Reading passage =
....

A while ago, my mom and I had a heart to heart discussing some of our deepest wounds. It wasn’t meant to be a confession, though that is exactly what it was. We were simply being honest and open about issues we face and how they impacted each other and sometimes still do.

Recently, my husband and I had a similar conversation. Again, it wasn’t meant to be a confession, we were just being transparent about pains and weaknesses and how they affect each other. Like the conversation with my mom, our talk was liberating on many levels. We had confessed our shortcomings to God many times, and told each other sorry for things we had done, but when we exposed the depths of our souls and our own pain that caused pain in each other; it took healing to a new level and brought us closer. Through our words, love abounded and pain receded.

....

Your task = In the passage about heart-to-heart conversations, to whom had the narrator and the narrator's husband confessed their shortcomings many times?

....

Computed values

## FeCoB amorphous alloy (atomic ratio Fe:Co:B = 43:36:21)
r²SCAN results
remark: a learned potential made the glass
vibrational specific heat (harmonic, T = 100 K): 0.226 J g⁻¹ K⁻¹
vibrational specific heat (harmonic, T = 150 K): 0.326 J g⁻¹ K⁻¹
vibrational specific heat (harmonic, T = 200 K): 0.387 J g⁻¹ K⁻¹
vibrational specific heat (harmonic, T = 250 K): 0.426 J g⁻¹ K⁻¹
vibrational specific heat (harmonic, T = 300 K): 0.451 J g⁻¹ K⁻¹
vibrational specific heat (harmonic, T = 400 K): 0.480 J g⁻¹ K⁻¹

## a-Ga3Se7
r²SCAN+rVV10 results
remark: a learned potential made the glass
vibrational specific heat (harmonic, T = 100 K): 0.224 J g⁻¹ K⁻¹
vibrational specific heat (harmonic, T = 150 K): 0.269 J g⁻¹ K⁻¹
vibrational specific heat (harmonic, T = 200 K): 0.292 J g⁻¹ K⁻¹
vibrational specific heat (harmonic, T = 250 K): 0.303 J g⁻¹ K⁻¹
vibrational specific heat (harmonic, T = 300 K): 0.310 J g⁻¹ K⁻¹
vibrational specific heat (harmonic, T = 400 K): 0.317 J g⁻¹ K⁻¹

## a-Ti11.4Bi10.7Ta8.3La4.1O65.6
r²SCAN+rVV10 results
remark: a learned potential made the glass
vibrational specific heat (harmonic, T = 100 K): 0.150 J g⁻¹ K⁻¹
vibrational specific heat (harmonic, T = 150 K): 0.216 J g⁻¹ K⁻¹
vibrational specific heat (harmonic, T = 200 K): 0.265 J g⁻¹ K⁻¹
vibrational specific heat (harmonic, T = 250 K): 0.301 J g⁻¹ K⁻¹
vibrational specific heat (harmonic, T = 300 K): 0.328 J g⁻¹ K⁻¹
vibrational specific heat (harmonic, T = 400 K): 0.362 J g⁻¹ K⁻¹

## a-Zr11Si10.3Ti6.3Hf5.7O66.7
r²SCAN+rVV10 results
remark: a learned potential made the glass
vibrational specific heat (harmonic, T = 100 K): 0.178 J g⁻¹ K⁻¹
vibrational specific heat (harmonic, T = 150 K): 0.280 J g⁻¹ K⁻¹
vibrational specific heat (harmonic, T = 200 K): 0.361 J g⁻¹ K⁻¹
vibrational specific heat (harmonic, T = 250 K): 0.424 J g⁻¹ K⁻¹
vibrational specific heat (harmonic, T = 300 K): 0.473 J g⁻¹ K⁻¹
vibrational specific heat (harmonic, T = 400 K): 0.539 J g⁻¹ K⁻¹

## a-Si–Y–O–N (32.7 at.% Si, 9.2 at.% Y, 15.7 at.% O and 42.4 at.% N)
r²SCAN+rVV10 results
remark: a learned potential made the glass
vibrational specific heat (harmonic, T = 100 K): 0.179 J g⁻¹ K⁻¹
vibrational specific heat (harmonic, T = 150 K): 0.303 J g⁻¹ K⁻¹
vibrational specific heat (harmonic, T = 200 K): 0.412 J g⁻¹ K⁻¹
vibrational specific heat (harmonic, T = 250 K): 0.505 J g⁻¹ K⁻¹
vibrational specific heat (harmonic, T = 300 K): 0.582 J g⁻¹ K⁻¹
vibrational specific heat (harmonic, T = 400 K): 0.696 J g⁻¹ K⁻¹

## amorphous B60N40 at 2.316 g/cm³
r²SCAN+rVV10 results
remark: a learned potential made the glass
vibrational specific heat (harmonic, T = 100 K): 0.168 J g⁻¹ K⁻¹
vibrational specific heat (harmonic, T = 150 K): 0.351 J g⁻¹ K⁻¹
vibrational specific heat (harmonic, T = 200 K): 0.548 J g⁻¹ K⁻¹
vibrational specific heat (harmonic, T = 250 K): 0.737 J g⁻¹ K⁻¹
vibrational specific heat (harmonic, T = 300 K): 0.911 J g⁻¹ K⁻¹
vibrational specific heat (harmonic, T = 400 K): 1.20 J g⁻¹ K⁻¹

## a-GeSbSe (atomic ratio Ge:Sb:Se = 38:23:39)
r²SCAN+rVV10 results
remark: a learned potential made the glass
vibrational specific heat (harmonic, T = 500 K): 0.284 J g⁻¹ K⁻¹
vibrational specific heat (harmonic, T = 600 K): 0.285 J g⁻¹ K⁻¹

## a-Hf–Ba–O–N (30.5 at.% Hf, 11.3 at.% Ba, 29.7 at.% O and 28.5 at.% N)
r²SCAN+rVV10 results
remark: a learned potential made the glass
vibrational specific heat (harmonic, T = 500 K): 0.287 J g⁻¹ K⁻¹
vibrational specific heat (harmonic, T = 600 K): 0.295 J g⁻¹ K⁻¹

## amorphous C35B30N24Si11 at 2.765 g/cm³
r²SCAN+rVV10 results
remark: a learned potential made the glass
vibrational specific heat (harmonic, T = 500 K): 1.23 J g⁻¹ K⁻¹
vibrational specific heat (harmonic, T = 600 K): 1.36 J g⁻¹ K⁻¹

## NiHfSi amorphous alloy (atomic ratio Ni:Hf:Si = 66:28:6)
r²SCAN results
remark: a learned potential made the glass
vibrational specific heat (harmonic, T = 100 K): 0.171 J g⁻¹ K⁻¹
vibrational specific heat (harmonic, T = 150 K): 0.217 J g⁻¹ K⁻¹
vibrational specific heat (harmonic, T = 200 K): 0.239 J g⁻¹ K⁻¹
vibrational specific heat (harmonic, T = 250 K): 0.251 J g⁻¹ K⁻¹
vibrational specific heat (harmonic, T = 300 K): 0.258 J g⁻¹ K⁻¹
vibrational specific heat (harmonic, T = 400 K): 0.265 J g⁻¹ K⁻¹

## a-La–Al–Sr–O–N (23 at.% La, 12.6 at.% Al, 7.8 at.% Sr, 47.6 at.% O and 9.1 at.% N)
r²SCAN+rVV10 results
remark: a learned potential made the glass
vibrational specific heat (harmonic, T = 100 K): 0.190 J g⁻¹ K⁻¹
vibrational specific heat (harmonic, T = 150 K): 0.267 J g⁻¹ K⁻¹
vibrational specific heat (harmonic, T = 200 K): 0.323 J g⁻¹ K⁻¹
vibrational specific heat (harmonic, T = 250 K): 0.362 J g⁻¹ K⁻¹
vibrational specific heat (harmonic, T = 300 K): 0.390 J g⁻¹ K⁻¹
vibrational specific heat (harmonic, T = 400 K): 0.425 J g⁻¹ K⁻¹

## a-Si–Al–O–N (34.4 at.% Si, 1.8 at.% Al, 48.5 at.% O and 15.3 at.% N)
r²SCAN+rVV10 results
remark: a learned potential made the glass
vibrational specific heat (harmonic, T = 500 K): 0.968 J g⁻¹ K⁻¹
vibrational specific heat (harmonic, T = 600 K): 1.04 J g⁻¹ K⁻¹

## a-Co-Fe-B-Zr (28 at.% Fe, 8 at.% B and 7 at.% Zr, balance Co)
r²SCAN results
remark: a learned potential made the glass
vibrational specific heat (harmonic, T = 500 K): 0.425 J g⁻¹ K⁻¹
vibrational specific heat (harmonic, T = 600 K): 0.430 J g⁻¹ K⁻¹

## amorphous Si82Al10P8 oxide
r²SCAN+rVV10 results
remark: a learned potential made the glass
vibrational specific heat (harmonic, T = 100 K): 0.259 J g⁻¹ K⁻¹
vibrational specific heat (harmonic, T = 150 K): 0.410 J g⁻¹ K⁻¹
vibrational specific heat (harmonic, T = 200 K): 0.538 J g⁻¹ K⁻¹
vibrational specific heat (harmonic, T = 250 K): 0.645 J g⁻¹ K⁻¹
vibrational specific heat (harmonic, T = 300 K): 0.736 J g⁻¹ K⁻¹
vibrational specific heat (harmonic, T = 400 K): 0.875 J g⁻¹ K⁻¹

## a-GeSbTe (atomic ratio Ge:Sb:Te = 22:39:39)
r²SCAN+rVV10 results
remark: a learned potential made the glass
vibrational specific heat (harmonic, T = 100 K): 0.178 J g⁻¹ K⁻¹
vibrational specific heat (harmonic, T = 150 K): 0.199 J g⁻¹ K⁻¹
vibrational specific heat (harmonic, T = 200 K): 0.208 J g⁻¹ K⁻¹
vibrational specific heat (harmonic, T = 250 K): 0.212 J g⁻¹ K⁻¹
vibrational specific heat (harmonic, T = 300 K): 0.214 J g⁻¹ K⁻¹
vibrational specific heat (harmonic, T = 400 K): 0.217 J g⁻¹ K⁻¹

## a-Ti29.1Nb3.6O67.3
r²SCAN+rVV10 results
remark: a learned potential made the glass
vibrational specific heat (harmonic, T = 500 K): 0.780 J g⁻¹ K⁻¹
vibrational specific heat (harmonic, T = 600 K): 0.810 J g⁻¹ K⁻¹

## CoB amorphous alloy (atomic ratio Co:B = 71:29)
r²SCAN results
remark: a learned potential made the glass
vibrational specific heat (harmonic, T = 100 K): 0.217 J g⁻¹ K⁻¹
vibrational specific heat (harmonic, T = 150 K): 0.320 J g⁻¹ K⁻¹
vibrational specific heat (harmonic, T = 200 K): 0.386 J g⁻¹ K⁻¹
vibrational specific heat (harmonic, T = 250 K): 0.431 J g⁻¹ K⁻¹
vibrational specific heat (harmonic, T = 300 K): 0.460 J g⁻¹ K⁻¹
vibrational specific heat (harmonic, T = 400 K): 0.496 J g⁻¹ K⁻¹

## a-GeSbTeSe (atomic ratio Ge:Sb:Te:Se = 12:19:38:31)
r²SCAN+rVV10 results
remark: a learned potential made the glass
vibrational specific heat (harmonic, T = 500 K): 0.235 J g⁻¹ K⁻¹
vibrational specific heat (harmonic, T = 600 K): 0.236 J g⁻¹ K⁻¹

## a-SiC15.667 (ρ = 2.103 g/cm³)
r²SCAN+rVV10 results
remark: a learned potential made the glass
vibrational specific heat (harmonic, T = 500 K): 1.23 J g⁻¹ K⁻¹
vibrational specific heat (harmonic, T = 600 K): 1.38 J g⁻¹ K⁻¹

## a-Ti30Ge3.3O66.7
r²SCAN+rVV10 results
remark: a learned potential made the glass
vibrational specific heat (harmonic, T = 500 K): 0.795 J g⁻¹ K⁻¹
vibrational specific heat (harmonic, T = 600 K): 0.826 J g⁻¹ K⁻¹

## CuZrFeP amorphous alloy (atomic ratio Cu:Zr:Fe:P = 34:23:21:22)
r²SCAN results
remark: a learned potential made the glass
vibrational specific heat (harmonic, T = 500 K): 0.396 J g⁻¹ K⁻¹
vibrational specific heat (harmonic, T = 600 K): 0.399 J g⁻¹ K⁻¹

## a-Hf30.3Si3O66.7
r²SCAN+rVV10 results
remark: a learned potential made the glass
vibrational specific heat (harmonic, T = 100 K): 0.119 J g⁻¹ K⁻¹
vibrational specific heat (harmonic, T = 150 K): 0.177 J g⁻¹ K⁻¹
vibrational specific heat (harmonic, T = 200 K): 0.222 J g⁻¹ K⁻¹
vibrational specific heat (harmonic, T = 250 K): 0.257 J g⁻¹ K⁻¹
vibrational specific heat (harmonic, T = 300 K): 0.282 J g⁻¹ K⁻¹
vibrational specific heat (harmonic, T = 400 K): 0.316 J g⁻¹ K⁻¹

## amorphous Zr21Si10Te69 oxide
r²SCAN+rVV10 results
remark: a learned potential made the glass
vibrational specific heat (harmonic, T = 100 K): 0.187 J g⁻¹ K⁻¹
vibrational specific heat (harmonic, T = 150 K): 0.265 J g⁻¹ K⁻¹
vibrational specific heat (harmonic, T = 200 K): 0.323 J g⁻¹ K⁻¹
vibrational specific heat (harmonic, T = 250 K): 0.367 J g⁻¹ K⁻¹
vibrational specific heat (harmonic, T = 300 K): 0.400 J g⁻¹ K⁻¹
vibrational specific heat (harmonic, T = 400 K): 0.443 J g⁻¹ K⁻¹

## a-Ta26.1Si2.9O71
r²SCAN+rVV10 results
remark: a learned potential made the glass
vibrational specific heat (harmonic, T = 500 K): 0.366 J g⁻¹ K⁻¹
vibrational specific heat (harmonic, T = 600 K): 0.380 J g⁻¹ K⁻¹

....

Solution to the problem = To God.